Yesterday I did something I have not done for years - I saw two feature films in one day with a one hour break for a quick gulp of food. My movie partner gave me the privilege of choosing what to see. We began the evening with Director David Ayer’s horrific war drama, FURY - starring Brad Pitt as the lead honcho, a tough father figure of a Sherman Tank crew of 5 men, including a virginal, brilliant blue-eyed “rookie” as the gunner (Logan Lerman), a boy/man whose unshaven cheeks are as supple as his belief in the “goodness” of his fellow human beings, even in the most grisly of circumstances. His transformation into steeled “manhood” is a painful reality to observe.
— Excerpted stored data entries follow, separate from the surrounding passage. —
# Neural-network predictions for possibly hypothetical materials (not calculations)

Formula  Functional  Remark  Valence-band offset (first layer minus the second layer) [eV]
La0.5Y0.5Al0.75In0.25O3/CaSnO3 on Na0.5Ag0.5SbO3(001)  an ML model of a dielectric-dependent hybrid + SOC  this method failed a lab check  0.59
interface of β-Al1.5In0.25Ga0.25O3 with β-Al0.25In0.25Ga1.5O3, strained to β-Al0.25Ga1.75O3 (−201)  an ML model of a dielectric-dependent hybrid + SOC  this method failed a lab check  -0.31
interface of potassium tantalate with SrSn0.75Hf0.25O3, strained to La0.5Bi0.5ScO3 (001)  an ML model of a dielectric-dependent hybrid + SOC  this method failed a lab check  0.51
interface of calcium zirconate with potassium niobate, strained to PrScO3 (001)  an ML model of a dielectric-dependent hybrid + SOC  this method failed a lab check  -0.59
interface of barium titanate with Bi0.5La0.5YO3, strained to K0.5Ag0.5TaO3 (001)  an ML model of a dielectric-dependent hybrid + SOC  this method failed a lab check  -0.86
interface of β-AlGa0.5In0.5O3 with β-AlGaO3, strained to β-AlGaO3 (−201)  an ML model of a dielectric-dependent hybrid + SOC  this method failed a lab check  0.53
interface of PbHf0.5Zr0.5O3 with Pb0.5Ca0.5SnO3, strained to YIn0.75Lu0.25O3 (001)  an ML model of a dielectric-dependent hybrid + SOC  this method failed a lab check  0.09
interface of silver niobate with calcium zirconate, strained to LaInO3 (001)  an ML model of a dielectric-dependent hybrid + SOC  this method failed a lab check  1.16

Like the Battle of Thermopylae the odds are stacked against this team of hardened, profane, American warriors fighting the Nazis on German soil in April 1945 - a last ditch violent effort by the Axis to prevail, realizing that defeat was fast approaching. The cinematography with its deep, muddy browns and fiery oranges casts a blazing light which permeates into the conscience and hearts of the characters. War is not exonerated or laundered; it is bloody and dirty - one’s moral compass is abandoned in the effort to survive slaughter and death, be it by one’s own hands or at the hands of others. It is hard to imagine going through this experience and not returning home shell-shocked and psychically wounded.
In the platoon is a soldier who puts his belief in God’s will and protection, nicknamed “Bible” (Shia La Beouf,) an actor who has never been able to seduce me….until now. In FURY I finally understood La Beouf’s appeal, with those dark penetrating eyes and a smile that conveys the Divinity’s rapture; he is a symbol of underlying goodness prevailing over his own destructive power and the carnage of the “enemy.”
We then saw STONES IN THE SUN directed by Haitian filmmaker Patricia Benoit focusing on the struggling lives of Haitian immigrants in Brooklyn, NY who had fled the torture and repressive reigns of Papa Doc Duvalier and Baby Doc Duvalier, his generals and the Tontons Macoutes/death squads in the 1980’s.
“Duvalier authorized the Tontons Macoutes to commit systematic violence and human rights abuses to suppress political opposition. They were responsible for unknown numbers of murders and rapes in Haiti. He included among his opponents those who proposed progressive social systems. Political opponents often disappeared overnight, or were sometimes attacked in broad daylight. Tontons Macoutes stoned and burned people alive. Many times they put the corpses of their victims on display, often hung in trees for everyone to see and take as warnings against opposition…” (Wikipedia.)
STONES IN THE SUN makes clear that we can leave our land but the land remains steadfast in our hearts; memories are seared into the ex-patriates’ consciousness; the scars and beauty of the homeland weaves them to their past forever.
Benoit concentrates on 3 families to give a fuller dimension to the diaspora. I was particularly moved by a married couple, achingly played by Patricia Rhinvil as the wife Vita and her husband Ronald (James Noel,) a cabdriver who was forced to flee for demonstrating in Haiti, leaving his wife behind at the mercy of men in the dark who commit bestiality upon women’s flesh. The history of sexual brutality is wreaked upon Vita’s slight frame. She arrives at the Airport, shyly observing her husband with sideways looks - fear, love and apprehension flicker across her face; beautifully acted; words are superfluous. Glimpses of a more care-free time are cut into the frames - what might have been - and what was, and what is.
How each character deals with the past AND the future in both FURY and STONES IN THE SUN, is both poignant and eloquent. The impact of ruthlessness and savagery on society and the individual; whether it be in the 1940’s, 1980’s or the present are devastatingly traumatic and transformative.
Haitian proverb: “Stones in the water don’t know the suffering of stones in the sun.”